**DIRECTIONS FOR THIS TASK**
Report each line of the material below where the word "measured" can be found.

**INPUT RECORDS**
########

First-principles data

| compound | symmetry | system | measured | theory | remark | θ_D from the mean sound velocity [K] |
|---|---|---|---|---|---|---|
| Na2ZrTeO6 | No. 148 | - | - | DFT (PBEsol) | doubtful | 555.2 |
| SrPtTeO6 | No. 149 | - | - | DFT (r2SCAN) | - | 370.7 |
| Cu2AuIn | P4/mmm | - | - | DFT (PBEsol) | - | 239.2 |
| MnNiSn | Cmcm | - | - | PET-OMat-S (machine-learned potential) | - | 236.4 |
| La3Ru2Si3 | C2/m | - | - | DFT (PBEsol) | - | 276.8 |
| Mg2Al | No. 63 | - | - | DFT (PBEsol) | - | 338.8 |
| Ca3SbBrCl2 | No. 123 | - | - | BEEF-vdW | - | 275.2 |
| Li2ThAs2 | P-3m1 | - | - | DFT (PBEsol) | - | 287.5 |
| GaAl3P3Bi | No. 160 | - | - | DFT (r2SCAN) | - | 380.0 |
| seifertite (SiO2) | No. 60 | - | SiO2 (P3121): Debye temperature 567 K (from elastic constants, from Voigt-Reuss-Hill speeds of measured elastic constants) | DFT (PBEsol) | - | 1191 |
| ordered Mg0.6Hg0.4Te | No. 119 | - | - | DFT (PBEsol) | - | 156.8 |
| Pt3Cu3Ga2 | No. 47 | - | - | DFT (r2SCAN) | - | 312.3 |
| ordered In2CS0.5Se0.5 | No. 82 | - | - | SOGGA | - | 297.8 |
| Ga4NPAs2 | P-4m2 | - | - | DFT (r2SCAN) | - | 409.2 |
| Ti3ZrBi2P2 | P-3m1 | P3m1 order with 4% unlike pairs | - | DFT (PBEsol) | - | 351.7 |
| Ga2B2As3Sb | No. 156 | - | - | hybrid DFT (HSE06) | - | 360.3 |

Computed values

TiPbF6 (Fm-3m, #225) (uniaxially strained by -3% along [001]) was studied in DFT-PBEsol, where its total energy per atom referenced to zero strain equals 8.832 meV atom⁻¹ and its tension-positive uniaxial stress equals -5.054 GPa.
V3S2 (I4/mmm) was studied in rVV10, where its cell volume per atom equals 15.2 Å³/atom.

########

**SOLUTION TO THIS TASK**
| compound | symmetry | system | measured | theory | remark | θ_D from the mean sound velocity [K] |
| seifertite (SiO2) | No. 60 | - | SiO2 (P3121): Debye temperature 567 K (from elastic constants, from Voigt-Reuss-Hill speeds of measured elastic constants) | DFT (PBEsol) | - | 1191 |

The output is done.